> **Task statement**:
Output the line that contains "A: The VBM depth below vacuum is 6.66 eV." and every line after it to the end of the entries, with nothing added or left out.

> **Supplied information**:
DFT results

Task: estimate the revPBE+D3(BJ) result for the (110) facet of Mg4ZnO5 (magnesium zinc oxide) (space group I4/mmm, #139) (8.5 Å film).
Answer: VBM depth below vacuum 4.60 eV

Task: estimate the LDA result for a freestanding sheet of hexagonal GeSb2Te4 (2 layers).
Answer: VBM depth below vacuum 3.96 eV

Task: estimate the HSEsol result for a freestanding sheet of In2SeS (space group P-3m1, #164) (3 layers) (remark: doubtful).
Answer: VBM depth below vacuum 6.36 eV

Task: estimate the PBE+D3(BJ) result for the (10-10) surface of wurtzite CdSe (space group P63mc) (3.7 Å film).
Answer: VBM depth below vacuum 5.60 eV
In experiments on CdSe (P63mc), the ionisation energy is 6.6 eV (photoemission threshold).

Q: What does PBE+D3(BJ) give for a freestanding sheet of Sb2SeTe2 (space group R3m, #160) (1 layer) (remark: doubtful)?
A: The VBM depth below vacuum is 4.89 eV.

Q: What does PBEsol give for the (010) monoclinic Cu2SnS3 surface (17.2 Å film)?
A: The VBM depth below vacuum is 4.97 eV.
In the lab, Cu2SnS3 (Cc) shows an ionisation energy of 5.18 eV (powder, photoemission yield spectroscopy).

Task: estimate the WC result for the (10-10) alpha-LiIO3 surface (4.7 Å film).
Answer: VBM depth below vacuum 6.34 eV

Task: estimate the HSE06@PBE result for the (11-20) Al3SbAs2 surface (space group P3m1, #156) (6.3 Å film).
Answer: VBM depth below vacuum 5.50 eV

Q: What does r²SCAN+rVV10 give for a freestanding sheet of CdI2-type HfS2 (2 layers)?
A: The VBM depth below vacuum is 6.66 eV.

Q: What does PBEsol give for the (110) SnSiO4 surface (space group C222_1, #20) (10.2 Å film)?
A: The VBM depth below vacuum is 8.39 eV.

Task: estimate the LDA result for the (10-10) lonsdaleite-type Sn surface (8.0 Å film, hydrogen-capped).
Answer: VBM depth below vacuum 4.55 eV

Q: What does PBEsol give for the (100) surface of stishovite (SiO2) (space group P42/mnm) (6.4 Å film)?
A: The VBM depth below vacuum is 8.69 eV.
Experimentally, SiO2 (amorphous) has an ionisation energy of 9.4 eV.

Q: What does HSE06@PBE give for the (10-10) 2H-AlP surface (16.7 Å film)?
A: The VBM depth below vacuum is 6.15 eV.

Q: What does PBE give for the (11-20) Cd2AsCl surface (space group P3m1, #156) (8.8 Å film)?
A: The VBM depth below vacuum is 5.14 eV.

Q: What does PBE give for the (100) facet of InGa4P5 (indium gallium phosphide) (space group Imm2, #44) (4.0 Å film)?
A: The VBM depth below vacuum is 5.57 eV.

Task: estimate the PBEsol result for the (010) Hg4S2SeTe surface (space group Cm, #8) (10.8 Å film).
Answer: VBM depth below vacuum 5.25 eV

> **Task output**:
A: The VBM depth below vacuum is 6.66 eV.

Q: What does PBEsol give for the (110) SnSiO4 surface (space group C222_1, #20) (10.2 Å film)?
A: The VBM depth below vacuum is 8.39 eV.

Task: estimate the LDA result for the (10-10) lonsdaleite-type Sn surface (8.0 Å film, hydrogen-capped).
Answer: VBM depth below vacuum 4.55 eV

Q: What does PBEsol give for the (100) surface of stishovite (SiO2) (space group P42/mnm) (6.4 Å film)?
A: The VBM depth below vacuum is 8.69 eV.
Experimentally, SiO2 (amorphous) has an ionisation energy of 9.4 eV.

Q: What does HSE06@PBE give for the (10-10) 2H-AlP surface (16.7 Å film)?
A: The VBM depth below vacuum is 6.15 eV.

Q: What does PBE give for the (11-20) Cd2AsCl surface (space group P3m1, #156) (8.8 Å film)?
A: The VBM depth below vacuum is 5.14 eV.

Q: What does PBE give for the (100) facet of InGa4P5 (indium gallium phosphide) (space group Imm2, #44) (4.0 Å film)?
A: The VBM depth below vacuum is 5.57 eV.

Task: estimate the PBEsol result for the (010) Hg4S2SeTe surface (space group Cm, #8) (10.8 Å film).
Answer: VBM depth below vacuum 5.25 eV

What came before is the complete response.